Is arguing in front of your kids safe?
When you and your spouse begin an argument, do your kids tense; are they frightened? Then maybe you must know how to argue without frightening them.
A difference of opinion between spouses is natural in any family but if you choose to argue before your kids there's a right way and a wrong way of doing it.
Naturally, there are some discussions which you might want to schedule for a time when you are child-free because you will be better able to concentrate on what you are discussing without interruption.
Children need to learn skills for resolving conflict and there is no better way to teach this but to model it in your spousal relationship. When children see their parents working things out together, they learn that arguments are safe in the family. You must be able to disagree passionately without attacking or devaluing the person with whom they are disagreeing. Only then will the children feel safe during an ensuing argument. Once there is understanding, the potential for genuine compromise is increasingly probable.

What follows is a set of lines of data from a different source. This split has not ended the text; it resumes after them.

Estimates for ideal, clean interfaces

ML-estimated r2SCAN+rVV10 run on Pm-3m Pd3Sn(111) on Fm-3m Cu(111) finished: work of separation (WoS) = 3 J m-2
ML-estimated r2SCAN+rVV10 run on Immm V3B4(001) on I41md NbAs(001) finished: work of separation (WoS) = 4.5 J m-2
ML-estimated r2SCAN+rVV10 run on lanthanum tristannide (111) (Pm-3m)/V3S (110) (I-42m) stack finished: work of separation (WoS) = 2 J m-2
ML-estimated r2SCAN+rVV10 run on Fm-3m NiSi2(111) on P6/mmm YCo5(10-10) finished: work of separation (WoS) = 3.9 J m-2
ML-estimated r2SCAN+rVV10 run on CaPtO3 (001) (Cmcm)/scandium oxysulfide (0001) (P63/mmc) stack finished: work of separation (WoS) = 1.1 J m-2
ML-estimated r2SCAN+rVV10 run on strontium hafnate (101) (Pnma)/barium titanate (100) (P4mm) stack finished: work of separation (WoS) = 3.1 J m-2
ML-estimated r2SCAN+rVV10 run on HoRh (110) (Pm-3m)/magnesium molybdate (110) (C2/m) stack (remark: this method failed a lab check: work of separation) finished: work of separation (WoS) = 1.3 J m-2
ML-estimated r2SCAN+rVV10 run on HfW2 (111) (Fd-3m)/InGaSb2 (001) (P-4m2) [zincblende (100)] stack (remark: this method failed a lab check: work of separation) finished: work of separation (WoS) = 3.5 J m-2
ML-estimated r2SCAN+rVV10 run on iron (110) (Im-3m)/PdCoO2 (01-12) (R-3m) stack finished: work of separation (WoS) = 3.4 J m-2
ML-estimated r2SCAN+rVV10 run on cobalt distannide (110) (I4/mcm)/potassium azide (112) (I4/mcm) stack (remark: this method failed a lab check: work of separation) finished: work of separation (WoS) = 0.4 J m-2
ML-estimated r2SCAN+rVV10 run on dimolybdenum carbide (010) (Pbcn)/germanium (111) (Fd-3m) stack (remark: this method failed a lab check: work of separation) finished: work of separation (WoS) = 2.8 J m-2
ML-estimated r2SCAN+rVV10 run on P21/m ZrTe3(10-1) on Pm-3m MgPd(110) finished: work of separation (WoS) = 1.5 J m-2
ML-estimated r2SCAN+rVV10 run on R-3c LaCuO3(11-20) on F-43m HfPdSn(110) (remark: this method failed a lab check: work of separation) finished: work of separation (WoS) = 3.9 J m-2
ML-estimated r2SCAN+rVV10 run on Pt3Sn (111) on Sr-terminated SrVO3 (001) (remark: this method has passed no lab check, and failed one on pairs that react) finished: interfacial cleavage energy = 1.3 J m-2
ML-estimated r2SCAN+rVV10 run on Fdd2 Y3Ge5(011) on P-4m2 AlGaAs2(001) [zincblende (100)] (remark: this method failed a lab check: work of separation) finished: work of separation (WoS) = 1.4 J m-2
ML-estimated r2SCAN+rVV10 run on lead bromide (100) (Pnma)/magnesium tantalate (100) (P42/mnm) stack finished: work of separation (WoS) = 0.5 J m-2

It is important to maintain the generational boundaries between parents and children when discussions do take place with children present. Do not let a child talk for you against a spouse or use a child to try to win the argument! If you are having a discussion with your spouse, reassure your child that Mom and Dad are working out a difference of opinion and he or she does not need to get involved. This should be reinforced by both parents, as it is particularly important for children to hear this from the parent with whom they may be attempting to "side".
You may even direct your child towards a play activity that is appropriate for them, reinforcing behaviourally that Mom and Dad have the situation under control and they need not worry. If doing this does not result in calming your child, then perhaps it would be wiser to continue your discussion at another time. Your child may need your attention or be particularly vulnerable for reasons other than your disagreement.
If you're arguing about the child, however, it is most appropriate to resolve problems involving particularly strong differences of opinion outside of the child's presence.
Naturally as children become teenagers, if there are healthy guidelines established for respecting each other while disagreeing, they must also feel free to express their opinions. However problems that parents need to resolve in their roles as decision makers in the family should never be compromised by the inclusion of others who share their own perspectives on the matter.
Extremes should be avoided. Shouting and getting violent in front of your children simply won't do. Children who grow up in a family that is always expressing conflict which never resolves, suffer from relentless tension.
Arguing is healthy if spouses can resolve their differences and arrive at a compromise. It will ensure the success of their marriage and teach their children how to handle arguments healthily.